1 3 Next
Topic: Polyamory
seahawks's photo
Tue 04/24/07 11:37 PM
what and have 2 woman naggin at ya . no thnx. jk.

resserts's photo
Wed 04/25/07 08:37 AM
simplyupsidedown:

I think that you'll find the people who are truly interested in living a
polyamorous lifestyle are extremely secure in themselves, in their
partners, and in the relationships. I don't think you can be successful
and have any serious doubts about your love, their love, the bond of the
relationships, etc. And I think that's probably why it's very rare.
People are too often racked with all sorts of insecurities that it's not
healthy to move beyond the struggle of having a single intimate partner.
In a perfect, idyllic relationship, such love would be possible and
freely given (whether sexual or not). But we live in the real world,
where most people are incapable of such strong intimate emotion and
absence of jealousy.

If you ever find your way into a love triangle as you described, be sure
to let us know how it worked from a first-hand perspective.

izzyva's photo
Wed 04/25/07 11:37 AM
Not all mens want a threesome, In my early 20's while living in
Norfolk, VA and in the military, i shared a apartment with two
wonderfull ladies, we started as friends and end up moving to one room,
it was a great experience, most of the sex was always between two, and i
some ocasions, the 3 of us will participated, It's not a everyday thing,
it was just as a family, They were fights once in a while as a regular
relationship, but they got transfer, we still friends, but we don't talk
about the experience much they are married and have kids.


Izzy
devil

izzyva's photo
Wed 04/25/07 11:38 AM
Everybody can't handle a relationship like that, and everybody have
diferent believed, so pleased don't judge nobody.




Izzy
devil

rozey2680's photo
Wed 04/25/07 11:54 AM
TOO MUCH WORK!!!!

Besides I only have room for one in my heart!!!! :wink: bigsmile

Blackbird's photo
Wed 04/25/07 11:58 AM
I've known people that polyamory works very well for and encourage it
for those it works for.
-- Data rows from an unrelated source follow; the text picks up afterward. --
Output of a DFT surrogate for materials that may not exist:

Task: estimate the ML-r2SCAN+U result for CsMnPuBr$_{6}$ in P312.
Answer: volume 40.9 Å³ per atom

Estimates, from a fitted model

compound | ML-estimated bulk modulus [gigapascals]
GeSb2S4 | 26.6
Pb0.996S0.7808Se0.1952I0.028 | 51
Al8V5 (R3m, no. 160) | 130
Tb2Te3 | 54
Pr2Ti2O7 (Fd-3m) | 183
Fe(BiS2)2 | 40.0
Ca10As6H2O26 | 81
ZnCuS2 | 80
BaSr5MnCr2O10 | 116
Cs3Li2Y3TiO9 | 72
Te0.9Se0.1 | 20.3
TiRh2Ge2 | 177
KAgSmTaO5 | 103
H4IO6PV4 (P6/mmm) | 69
KSn13 | 41.6
Sr3WTi0.01V0.99O8.5 (R-3m, no. 166) | 78
Ti0.2W0.8B2 | 316
Ba5As4 | 35.5
MgSi2O5 | 172
Sn0.206Si0.824Te | 31.2
Li2Ce(PO4)2 (P21/c, no. 14) | 66
As0.98Sb0.02F5 | 8.2
Hg2Sb2O7 | 159
Ba1.95Hg0.05MnSe3 | 41.7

It is SAD when someone confuses multiple loves
for multiple sex partners though...

Personally I'm with Adventurebegins and Wildflower I never could make it
work with a singular partner, how could I hope to make it work with
multiple partners?

bamabeecee's photo
Wed 04/25/07 03:15 PM
It can't happen. You can have sex with more than one person, but not an
intimate relationship with more. Intimacy means sharing all of yourself
with aonther, and you can't give your all if there's more than one
you're giving to.

no photo
Wed 04/25/07 03:22 PM
Yes it can. Information isn't "shared"- it's "copied". Just as these
posts can be read by many hundreds of people. Probably won't, but can.
Without them changing anything.

no photo
Wed 04/25/07 03:24 PM
Besides, no human being can share *ALL* of themselves. Work, we do
alone (usually). "Me time" is one of the biggest issues in any
relationship. You can't expect another human being- even your lover- to
be *everything* to you. That's just not healthy. But add in a third
person, and you don't have to depend so heavily on one other person.

bamabeecee's photo
Wed 04/25/07 03:40 PM
I agree, you can't expect another person to be everything to you. That's
why we have friends. But what I'm talking about is an imtimate committed
relationship. When I say sharing all of yourself with another person, I
mean sharing everything about yourself, not being together every waking
minute. If you give all your love to one person, sure, there's more love
to go around, for family and friends, but that's not the same thing. I
think if you're in an intimate sexual relationship with a person, they
and you deserve that that intimacy not be shared with another person.
It's spreading yourself too thin. JMO.

no photo
Wed 04/25/07 03:55 PM
Perhaps some people can't "spread themselves" without thinning out. But
let me ask you this- does the same hold true of children? Does a person
with only two children somehow give them more love than a person with
three? Or is there only a set amount that has to be spread out.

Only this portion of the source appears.